This album doesn’t feel at all like the comfortable, progressive Portland where BBC hail. This is the anger than comes from oppression and great downward pressure to conform. I know Portland has spawned many great hardcore band but always one that seemed to have a message not the exploder soundtrack of Black Friday. Tracks like Barbaric, Mystical And Bored are so sloppy thick and chunky they roar with a spine cringing fury. They rely little on studio trickery, the music itself does the job of ear stomping. On the other hand the recording is clean and tidy with no need to strain your ears to hear the spine finally snap.

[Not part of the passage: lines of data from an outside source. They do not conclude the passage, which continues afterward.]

Relaxed surfaces of Na2SnO3 (C2/c)

Miller indices refer to the conventional cell with roughly a = 5.5 Å, b = 9.5 Å, c = 11.0 Å, beta = 99.6°. A slab's termination, or an adsorbate's site, needn't be the most stable one. Unless it was free, the lattice is the bulk crystal's, which may come from another functional.

A (101) slab (40 Na, 60 O and 20 Sn atoms), relaxed in r2SCAN:
120
Lattice="9.5866 0 0 0 13.1543 0 0 0 24.3534" pbc="T T F"
O 5.788 0.647 7.426
O 2.124 0.7 7.366
Na 3.96 2.125 7.417
O 8.739 3.358 7.422
Na 0.836 5.631 7.426
O 8.592 7.225 7.426
O 2.67 7.277 7.366
Na 0.833 8.703 7.417
O 5.641 9.935 7.422
Na 3.957 12.208 7.426
Na 4.043 5.411 7.471
Na 7.216 5.404 7.513
Na 0.75 11.988 7.471
Na 7.164 11.981 7.513
O 8.761 0.71 7.682
Sn 0.764 2.076 7.734
O 5.619 7.287 7.682
Sn 4.029 8.653 7.734
Sn 7.158 2.033 7.762
O 5.793 3.626 7.796
O 2.115 3.68 7.793
Sn 7.222 8.611 7.762
O 8.587 10.203 7.796
O 2.678 10.257 7.793
Na 5.527 0.364 9.819
O 0.912 2.193 9.781
O 7.024 2.187 9.797
O 3.978 5.084 9.802
Na 8.853 6.941 9.819
O 3.881 8.77 9.781
O 7.355 8.764 9.797
O 0.815 11.661 9.802
Na 2.417 0.444 9.866
O 3.963 2.364 9.904
Sn 2.377 3.736 9.875
Sn 5.563 3.715 9.889
Na 8.768 3.75 9.883
Na 2.376 7.021 9.866
O 0.831 8.941 9.904
Sn 2.416 10.313 9.875
Na 5.612 10.327 9.883
Sn 8.817 10.292 9.889
Na 8.851 0.417 10.006
Na 5.529 6.994 10.006
O 6.999 5.228 10.086
O 0.947 5.259 10.067
O 3.846 11.836 10.067
O 7.38 11.805 10.086
O 2.213 3.759 11.968
O 5.725 3.753 11.988
O 2.58 10.336 11.968
O 8.655 10.331 11.988
O 5.605 0.056 12.123
Na 0.759 1.955 12.14
O 8.775 6.633 12.123
Na 4.034 8.532 12.14
Na 4.034 2.017 12.214
Na 7.19 1.986 12.177
O 8.775 3.915 12.23
Sn 0.783 5.274 12.177
Na 3.963 5.274 12.177
Sn 7.179 5.274 12.177
Na 0.759 8.594 12.214
Na 7.19 8.563 12.177
O 5.605 10.492 12.23
Na 0.83 11.851 12.177
Sn 4.011 11.851 12.177
Sn 7.201 11.851 12.177
O 2.58 0.213 12.386
O 8.655 0.218 12.365
O 2.213 6.79 12.386
O 5.725 6.795 12.365
Na 5.529 3.554 14.347
O 0.947 5.29 14.286
O 6.999 5.32 14.267
Na 8.851 10.131 14.347
O 3.846 11.867 14.286
O 7.38 11.897 14.267
O 0.831 1.607 14.449
O 3.963 8.184 14.449
Sn 2.416 0.235 14.478
Na 5.612 0.221 14.47
Sn 8.817 0.257 14.464
Na 2.376 3.528 14.487
Na 8.853 3.607 14.535
Sn 2.377 6.812 14.478
Sn 5.563 6.834 14.464
Na 8.768 6.799 14.47
Na 2.417 10.105 14.487
Na 5.527 10.184 14.535
O 3.881 1.778 14.573
O 7.355 1.785 14.557
O 3.978 5.464 14.552
O 0.912 8.356 14.573
O 7.024 8.362 14.557
O 0.815 12.042 14.552
O 2.678 0.291 16.561
O 8.587 0.345 16.557
Sn 4.029 1.895 16.62
Sn 7.222 1.938 16.591
O 2.115 6.868 16.561
O 5.793 6.923 16.557
Sn 0.764 8.473 16.62
Sn 7.158 8.515 16.591
O 5.619 3.262 16.672
O 8.761 9.839 16.672
Na 7.216 5.145 16.84
Na 7.164 11.722 16.84
O 5.641 0.614 16.932
Na 0.833 1.846 16.937
O 8.592 3.324 16.927
Na 0.836 4.918 16.927
Na 4.043 5.138 16.882
O 8.739 7.191 16.932
Na 3.96 8.423 16.937
O 5.788 9.901 16.927
Na 3.957 11.495 16.927
Na 0.75 11.715 16.882
O 2.67 3.272 16.988
O 2.124 9.849 16.988

A (13-3) slab (40 Na, 60 O and 20 Sn atoms), relaxed in r2SCAN:
120
Lattice="9.5799 0 0 -3.1577 13.1283 0 0 0 24.4107" pbc="T T F"
Na 5.632 0.959 7.445
O 3.793 2.555 7.449
O 7.448 2.574 7.398
Na 5.615 4.04 7.435
Na 5.615 7.49 7.445
O -2.149 9.124 7.394
O 3.768 9.152 7.386
Na 5.6 10.579 7.415
O 0.795 11.802 7.429
Na 2.417 0.739 7.535
Na 8.827 0.713 7.497
O 0.824 5.258 7.453
Na -0.713 7.315 7.507
Na 2.361 7.322 7.503
O 0.825 2.606 7.707
O 0.816 9.152 7.692
Sn -0.773 3.948 7.769
Sn 2.422 3.939 7.789
O 3.772 5.532 7.817
O 7.453 5.539 7.826
Sn -0.792 10.497 7.766
Sn 2.41 10.527 7.756
O -2.156 12.092 7.823
O 3.759 12.134 7.81
O 8.768 0.397 9.83
Na 4.056 2.267 9.843
O -0.911 4.076 9.815
O 2.558 4.089 9.822
O 5.608 7 9.786
O -0.92 10.635 9.805
O 2.55 10.653 9.795
Na 7.167 2.334 9.896
O 5.613 4.271 9.931
Na 0.822 5.635 9.929
Sn 4.018 5.624 9.9
Sn 7.204 5.626 9.904
Na 0.819 8.817 9.946
Na 4.103 8.894 9.888
Na 7.107 8.881 9.895
O 5.601 10.8 9.927
Sn -2.379 12.164 9.915
Na 0.82 12.204 9.893
Sn 4.009 12.182 9.896
Na 0.735 2.311 10.038
O 2.211 0.555 10.108
O 5.74 0.583 10.091
O -0.945 7.136 10.115
O 2.588 7.138 10.116
O 7.357 5.645 12
O 3.869 5.651 12.003
O -2.217 12.196 12.007
O 3.851 12.208 11.989
O 3.98 1.947 12.148
Sn 2.379 0.587 12.199
Sn 5.584 0.6 12.197
Na 8.763 0.579 12.212
Na -0.756 3.84 12.173
Na 2.401 3.878 12.205
Na 5.557 3.916 12.237
Sn -0.783 7.157 12.214
Sn 2.422 7.169 12.212
Na 5.618 7.177 12.199
O 0.818 8.526 12.178
Na -0.687 10.437 12.209
Na 2.33 10.448 12.201
Na 5.612 10.442 12.205
O 0.825 12.358 12.233
O 0.821 5.809 12.262
O 0.932 2.105 12.408
O 7.024 2.111 12.411
O 3.861 8.688 12.404
O 7.372 8.677 12.422
O 2.213 0.618 14.295
O 5.746 0.62 14.296
O -0.939 7.173 14.32
O 2.59 7.201 14.303
Na 4.066 5.446 14.373
Sn 0.783 2.132 14.511
Na 3.979 2.122 14.482
Sn 7.177 2.131 14.507
O -0.812 3.485 14.479
Na 7.214 5.423 14.515
Na 0.824 8.681 14.518
Sn 4.023 8.72 14.496
Sn 7.214 8.703 14.515
O 5.623 10.084 14.484
Na -2.46 11.991 14.522
Na 4.116 12.003 14.516
Na 0.825 12.068 14.465
O 8.773 0.757 14.625
O 2.244 3.668 14.588
O 5.712 3.681 14.595
Na 0.745 5.49 14.568
O 5.613 7.36 14.581
O -0.907 10.232 14.616
O 2.564 10.25 14.606
O 1.029 2.224 16.593
O 6.928 2.217 16.584
Sn 2.379 3.818 16.622
Sn 5.575 3.808 16.642
O 3.8 8.793 16.588
O 7.464 8.75 16.601
Sn 2.435 10.387 16.645
O 3.976 5.15 16.704
Sn -0.766 10.358 16.655
O 0.827 11.732 16.718
Na 2.441 0.434 16.907
Na 5.514 0.442 16.904
Na 2.384 7.018 16.876
Na 5.554 7.044 16.914
Na 8.766 0.266 16.965
O 3.977 2.498 16.958
Na -0.814 3.716 16.975
O 1.008 5.202 16.962
O 6.933 5.182 17.013
Na -0.831 6.797 16.966
O 0.848 9.082 16.982
Na 5.624 10.305 16.996
O -2.125 11.733 17.024
O 3.792 11.76 17.017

Unfortunately bands like Big Black Cloud aren’t on the forefront of popular music. Not surprising too, this isn’t popular music. Like Black Flag, the niche they make can only be their own and I doubt they will achieve cult status but they play like they want it. This is just as urgent as that sound, it should be listened to now. This is anti-austerity music, liberally pissed off and ready to bounce; pushy little rock contenders, angry and torn up. Imagine if the band Harvey Milk were forced Ritalin. You’re getting an idea what this sounds like.
I find these times a bit disappointing. If more people had less rigid walls defining their preferred genres they might actually be content with punk’s progression into the bands that still fly it’s banner. That is a problem as old as culture though. Most folks believe their scene was the only one that mattered; their era. Maybe the kind of rhetoric and bile on tracks like Pile Of Shit is best reserved for the youth. So you can rot in nostalgia and spend all your hard earned money on your favorite punk band’s final-money-grab or help these guys (and gal) out. It’s cheaper, it’s far more relevant and they’re blowing off the doors right now!